Latest attacks prove character of terrorists
It was a nice day, for a change, in the central al-Ghazl market in Baghdad, and hundreds of people turned out to trade small animals, mostly birds, at the weekly pet bazaar on Friday, the Muslim day of prayer.
Among the crowd was "the crazy lady," a woman who reportedly had Down syndrome, who sold cream at the market every week.
An instant later, the woman and at least 45 other people were killed and 100 wounded when the bomb she was wearing detonated by remote control, leaving the market strewn with pools of blood, body parts, clothing and pigeon carcasses.

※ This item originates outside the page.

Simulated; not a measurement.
{"formula": "Mn4SiO4(TeO3)Br2", "space_group": "P2_1/m", "property": "lattice thermal conductivity", "of": {"temperature_K": 600}, "method": {"name": "the phonons' Boltzmann equation with three-phonon, four-phonon and isotope scattering but none by spins, and wave-like tunnelling between branches, on forces from r²SCAN+U+rVV10", "program": "The DFT code, phono3py 4.13 and FourPhonon 1.3, with our own scripts for the force constants", "known_error": "In our tests near 300 K, some in PBEsol, crystals that were too anharmonic for this method or had imaginary modes came out at 0.3 to 4 times the measured value."}, "notes": ["An element's sites are numbered in the order in which the structure lists them.", "Wavevectors q are in the reciprocal axes of the conventional cell.", "The values leave out spin–orbit coupling.", "The remaining notes are on the crystal's structure and ground state.", "In our tests on oxides of divalent Mn or Ni, the gap in r²SCAN with a U was mostly too narrow, by up to 1.8 eV.", "r²SCAN+U+rVV10 can choose the wrong magnetic order, or give one to a crystal that really has none."], "caution": "Some of these results are doubtful; see the notes after them.", "structure": {"cell": {"a": 5.546, "b": 6.452, "c": 12.788, "beta": 93.67}, "sites": [["Mn", "2e", 0.0407, 0.25, 0.3218], ["Mn", "2e", 0.1495, 0.25, 0.8338], ["Mn", "4f", 0.3565, 0.0047, 0.133], ["Si", "2e", 0.8448, 0.25, 0.061], ["O", "2e", 0.1206, 0.25, 0.1143], ["O", "2e", 0.4909, 0.25, 0.7642], ["O", "2e", 0.848, 0.25, 0.9323], ["O", "4f", 0.1048, 0.5475, 0.2726], ["O", "4f", 0.2934, 0.5363, 0.9091], ["Te", "2e", 0.7051, 0.25, 0.652], ["Br", "2e", 0.1545, 0.25, 0.5196], ["Br", "2e", 0.5764, 0.25, 0.3233]], "relaxed_in": "r²SCAN+U+rVV10 (U = 1.7 eV on Mn)", "starting_structure": "a measured one from the Crystallography Open Database"}, "values": {"conductivity_W_per_m_K": null}, "ground_state": {"method": "r²SCAN+U+rVV10", "program": "dft", "energy_above_hull_meV_per_atom": 0, "magnetic_order": "antiferromagnetic"}, "notes_on_the_results": {"notes": ["The conductivity isn't settled, since at 600 K the calculated widths of its phonons are on average 9.8% of their frequencies, and we trust this perturbation theory only up to 8%. The fitted force constants give no imaginary phonon.", "Much of the heat would pass by tunnelling between modes, which this method overestimates in a crystal of weakly bound layers, chains or molecules. The solution itself came to 0.82 W/(m K), as a mean over directions. That and the figures below may be far off, and count as no values. In our tests, crystals that were too anharmonic mostly came out at 0.4 to 0.9 times their measured conductivities, but CuI at 4 times. The force constants were fitted to the forces in 36 randomly displaced supercells, with Born charges found by perturbation theory with PBEsol+U, on the crystal as relaxed in that, with a U of 3.9 eV on Mn.", "By direction, the solution came to 1.04 W/(m K) along a, 0.87 along b and 0.54 along c, and its principal values are 0.53, 0.87 and 1.05. The lowest lies 6° from the normal to a and b. The lowest isn't settled, since much of it is tunnelling between modes, which this method overestimates across weakly bound layers or chains.", "The forces are those of the antiferromagnetic state that was calculated, at 0 K. Its spins then have less symmetry than the crystal, so the fit averages the force constants over their domains, and misses the harmonic forces by 0.6%. Heat that the spins carry is left out, and so is their scattering of phonons. That scattering would lower the lattice's part, above all where the spins are disordered. In our test at 300 K, MnF₂, MnO and MnTe, and NiO and Fe₂O₃ with a U, came out at 0.7 to 1.4 times their measured conductivities, but Cr₂O₃ at 3.4 times.", "The heat capacity is 2.53 MJ/(m³ K). In displacements as large as classical thermal motion's, the cubic forces are 22% of the harmonic ones. The strongest bonds set that figure, which says little of a loosely held atom. Over all the modes, most of which carry little heat, the phonons' widths are on average 9.8% of their frequencies. Four-phonon collisions make 32% of the scattering of those that carry the heat.", "Half of the heat is carried by phonons below 42 cm⁻¹, and nine tenths below 249, in a spectrum that reaches 960 and whose widest gap runs from 739 to 846. Half is carried by free paths of over 2.4 nm, in modes that hold 0.82% of the heat capacity. Half is carried by phonons that are faster than 1.8 km/s, and half by those that live longer than 1.5 ps. These medians follow whichever modes still carry the heat, so more scattering can raise them.", "By frequency, in steps of 100 cm⁻¹ from zero, the shares of the heat are 72, 13, 6, 2, 2 and 2%, with 3% above 600. By branch, counted from the lowest at each wavevector, the first 6 carry 16, 23, 7, 11, 3 and 4%, and the other 84 together 36%.", "These are the 8 modes with the largest shares of the heat on this mesh of 189 wavevectors, each with its number of equivalent wavevectors, its frequency, speed and lifetime, and their joint share: branch 4 at q = (1/9, 0, 0), ×2, 37 cm⁻¹, 5.2 km/s, 4.4 ps, 5.4%; branch 2 at q = (0, 1/7, 0), ×2, 18 cm⁻¹, 2.5 km/s, 14 ps, 4.6%; branch 2 at q = (1/9, 0, 0), ×2, 16 cm⁻¹, 2.5 km/s, 13 ps, 3.8%; branch 4 at q = (0, 0, 1/3), ×2, 30 cm⁻¹, 3.1 km/s, 3.8 ps, 2.6%; branch 1 at q = (1/9, 0, −1/3), ×2, 17 cm⁻¹, 2.3 km/s, 8.2 ps, 2.4%; branch 1 at q = (1/9, 0, 0), ×2, 16 cm⁻¹, 2.1 km/s, 10 ps, 2.2%; branch 1 at q = (0, 1/7, 0), ×2, 13 cm⁻¹, 2.3 km/s, 7.6 ps, 2.1%; branch 2 at q = (1/9, 1/7, 0), ×4, 25 cm⁻¹, 2.3 km/s, 4.4 ps, 2.1%. The modes nearest Γ also stand for the longer waves that the mesh misses, so their shares, and those of the lowest frequencies, depend on the mesh. The four-phonon rates are sampled at random, so the lifetime and share of a mode that is scattered mostly that way can be far off.", "It would be 24% higher without four-phonon scattering, the same with one isotope of each element, and the same by relaxation times. Tunnelling between modes gives 61% of it, or 0.50 W/(m K), which is left out of the shares of the heat above. Our own correction for the longest sound waves, which phono3py's mesh samples poorly, gives 6% of the conductivity. In grains of 100 nm, whose walls scatter every phonon, it is 0.79 W/(m K), or 96% as much. That includes 0.50 W/(m K) of tunnelling, which was calculated again with the walls' scattering added to the modes' widths. Of the heat in those grains, tunnelling aside, half is carried below 48 cm⁻¹ and nine tenths below 271, and the lowest three branches carry 43%. Tunnelling isn't calculated again for the mean values without four-phonon scattering and with one isotope of each element, but is held at 0.50 W/(m K).", "By the fitted force constants, the lowest optical mode at Γ is 31 cm⁻¹, moving the atoms mostly along b, with 84% of its kinetic energy on Br (84% on Br1); and the lowest mode of the waves that double the cell, at q = (0, 0, 1/2), is 7 cm⁻¹, moving the atoms mostly along b, with 39% of its kinetic energy on Mn (20% on Mn3), 24% on Te, 20% on O and 12% on Br (12% on Br2). Under 40 cm⁻¹ the fit can be off by tens of cm⁻¹, and can hide a weak instability. A mode can be low because its atoms are heavy, so these shares needn't show which atom is held most loosely.", "At 600 K its phonons are strongly damped. Heat then also shifts their frequencies, which is left out, and can change the value by a third or more.", "In its harmonic spectrum, by frozen waves, a mode at Γ or on the zone's boundary is too soft, beside the calculation's noise, to be sure of its frequency or that it's real.", "The remaining notes are on the crystal's structure and ground state.", "In its magnetic order, a distortion strains the crystal by up to 0.2% and shifts atoms by up to 0.02 Å, which is averaged out in the structure that is given."]}, "run_times": {"this_property": ["Drawing of randomly displaced supercells: 4 s on 4 vCPUs (AMD EPYC).", "r²SCAN+U+rVV10 single point, 40 runs (spin-polarised): from 26 s (180 atoms, 1 k-point) to 6.5 min (300 atoms, 2 k-points) on 16 vCPUs, summing to 88 min.", "PBEsol+U single point (60 atoms, 12 k-points, spin-polarised): 32 s on 16 vCPUs (Intel Xeon).", "PBEsol+U relaxation, 2 runs (60 atoms, spin-polarised): 1.8 min (48 k-points, 2 steps) and 2.1 min (12 k-points, 10 steps) on 16 vCPUs.", "PBEsol+U single point with band energies, 2 runs (60 atoms, 48 k-points, spin-polarised): 2.7 min (bands at 31 k-points) and 3.4 min (bands at 63 k-points) on 16 vCPUs (Intel Xeon).", "PBEsol+U DFPT permittivity and Born charges with their ground state (60 atoms, 20 k-points, further k-points of its own for the field's response, spin-polarised): 6.5 min on 16 vCPUs (Intel Xeon).", "phono3py and FourPhonon, phonon Boltzmann transport with three-phonon scattering and randomly sampled four-phonon processes, after a fit of force constants to given forces (30 atoms, 189 three-phonon q-points): 10 min on 16 vCPUs (AMD EPYC).", "Together these used 31 vCPU-hours."]}}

Twenty minutes later another, similarly disabled woman unwittingly killed at least 26 of her neighbors and wounded 67 others in pet market across town.
It's nothing new in Iraq, where terrorists have used at least 17 women in suicide attacks that have killed at least 151 people since the start of the war. Religious prohibition against touching women makes it easier for them to slip through checkpoints carrying bombs.
Nor is the use of handicapped people new; on election day in January 2005, a disabled child, also with Down syndrome, was used in a suicide attack.
What more do we need to convince us that our enemies in the Middle East are the lowest of the low?
And, what more do we need to persuade us to make sure that they are not left with the power to inflict such morally depraved brutality on their neighbors?